Dmitry Chuyko dchuyko at openjdk.org
Thu Apr 24 20:26:53 UTC 2025


On Thu, 24 Apr 2025 17:05:59 GMT, Andrew Haley <aph at openjdk.org> wrote:

> > > So, this is for two now-discontinued computers? Does this patch improve performance on any recently-available hardware, or is it purely for retrocomputers?
> > 
> > 
> > I'd not call Graviton 4,3,2 retro.
> 
> I'm trying to understand what you wrote, which is very confusing. Reading it again, on Graviton 3 it is 8-14% faster than the existing fastest implementation.

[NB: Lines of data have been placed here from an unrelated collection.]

First-principles data

Bi3W4P3S8 (P3) was studied in r2SCAN+rVV10, where its theoretical density equals 6.87 g/cc, its energy relative to competing phases equals 116 meV per atom and its cohesion energy equals 4.75 eV atom⁻¹.

AcHg2 (Imma) was studied in GGA-PBEsol, where its cell volume per atom equals 28 A^3/atom.

Within r2SCAN+U, SrPbCu4O4 (P-1, No. 2) is found to have a cell volume per atom of 15 A^3/atom.

Within r2SCAN+rVV10, the (010) facet of InGe2P (Pmn2_1, No. 31) is found to have an E_vac − E_VBM of 4.6 eV.

Within r²SCAN, Ti2NbB6 (P6/mmm, No. 191) is found to have a theoretical density of 5.35 g/cc, an energy relative to competing phases of 8 meV per atom and a total density of states (TDOS) at E_F of 0.23 per eV per atom.

Within r²SCAN, Zr8Re (P-6m2, No. 187) is found to have a cell volume per atom of 22 A^3/atom.

La2ZnGaSiAsO2 (R3m, No. 160) was studied in r²SCAN, where its incompressibility equals 87 GPa.

Within ensemble Monte Carlo (on r2SCAN's valleys corrected by HSE06), pyrite-type SnO2 (Pa-3, No. 205) is found to have an average electron velocity over the first 50 nm at 300 kV/cm of 3.01 10⁷ cm/s and an electron drift velocity v_d at E = 300 kV/cm of 2.81 10⁷ cm/s.

Sr6Bi3O (Cmc2_1, No. 36) was studied in r2SCAN+rVV10, where its theoretical density equals 4.96 g/cc, its energy relative to competing phases equals 147 meV per atom, its cohesion energy equals 3.58 eV atom⁻¹ and its total density of states (TDOS) at E_F equals 0.40 per eV per atom.

Within r²SCAN, Ca2GaON (P4/nmm, No. 129) is found to have an enthalpy of formation of -1.8 eV atom⁻¹.

Within Boltzmann equation in PET-MAD, on a structure that the potential relaxed and DFT didn't, Ga2OF4 (Cc) (temperature: 300) is found to have a direction-averaged lattice thermal conductivity at room temperature from the phonon BTE with a machine-learning interatomic potential of 5.70 W m⁻¹ K⁻¹, a lattice thermal conductivity along the most conductive direction at room temperature from the Boltzmann transport equation with a machine-learned potential of 6.76 W m⁻¹ K⁻¹, a lattice thermal conductivity along the least conductive direction at room temperature (BTE, machine-learned potential) of 4.84 W m⁻¹ K⁻¹, a max/min LTC anisotropy at room temperature (MLIP-BTE) of 1.40, a mean phonon thermal conductivity κ_ph at room temperature for isotopically pure material (Boltzmann transport, machine-learned force field) of 5.72 W m⁻¹ K⁻¹ and a mean ratio of phonon linewidth to phonon frequency at room temperature from the Boltzmann equation with MLIP force constants of 2.10 %.

WGe2 (Cccm, No. 66) was studied in a learned potential, on a structure that the potential relaxed and DFT didn't, where its V_MLIP (MLIP-relaxed geometry, not DFT-relaxed) equals 14.98 A^3/atom, its formation energy from a machine-learning potential on its own relaxed structure without DFT relaxation equals 0.109 eV atom⁻¹ and its MLIP energy above competing phases (MLIP-relaxed structure, no DFT relaxation) equals 109 meV per atom.

HgWS2 (P-3m1) was studied in r2SCAN+rVV10, where its incompressibility equals 51 GPa.

The (11-26) facet of Ac2S3 (R-3c, No. 167) was studied in r²SCAN, where its surface formation energy equals 0.7 J m⁻².

Within HSE, Ge2SiTe3 (P3m1, No. 156) is found to have a calculated smallest direct gap of 0.78 eV.

Nb8V2Tc4O7 (P4/mmm) was studied in Meep, on r2SCAN, where its WGP extinction ratio at 365 nm equals 35.9 dB and its pass-axis transmittance of the wire grid at 365 nm equals 64 %.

Correct. And for newest Graviton 4 there was hope to see either no difference between this version and C2 generated code or to see 8252204 being faster than C2 generated code. However, on Graviton 4 this version is still 7-12% faster than C2 generated code, which is still faster than 8252204.

> 
> I don't think we should maintain multiple implementations of SHA-3 unless there is a convincing advantage one way or the other. I certainly don't want to see a precedent where we have special versions for crypto algorithms for each microarchitecture. Is 8252204 much faster that this one on Apple silicon? It would be great if we could ditch that one.

Even on M1 8252204 is 28-32% faster than this one. They seem to have 4 execution blocks per core for the accelerator instructions (unlike servers that may provide just 1 unit).

It would be great if C2 could allocate scratch registers in such methods but that would complicate the entire port.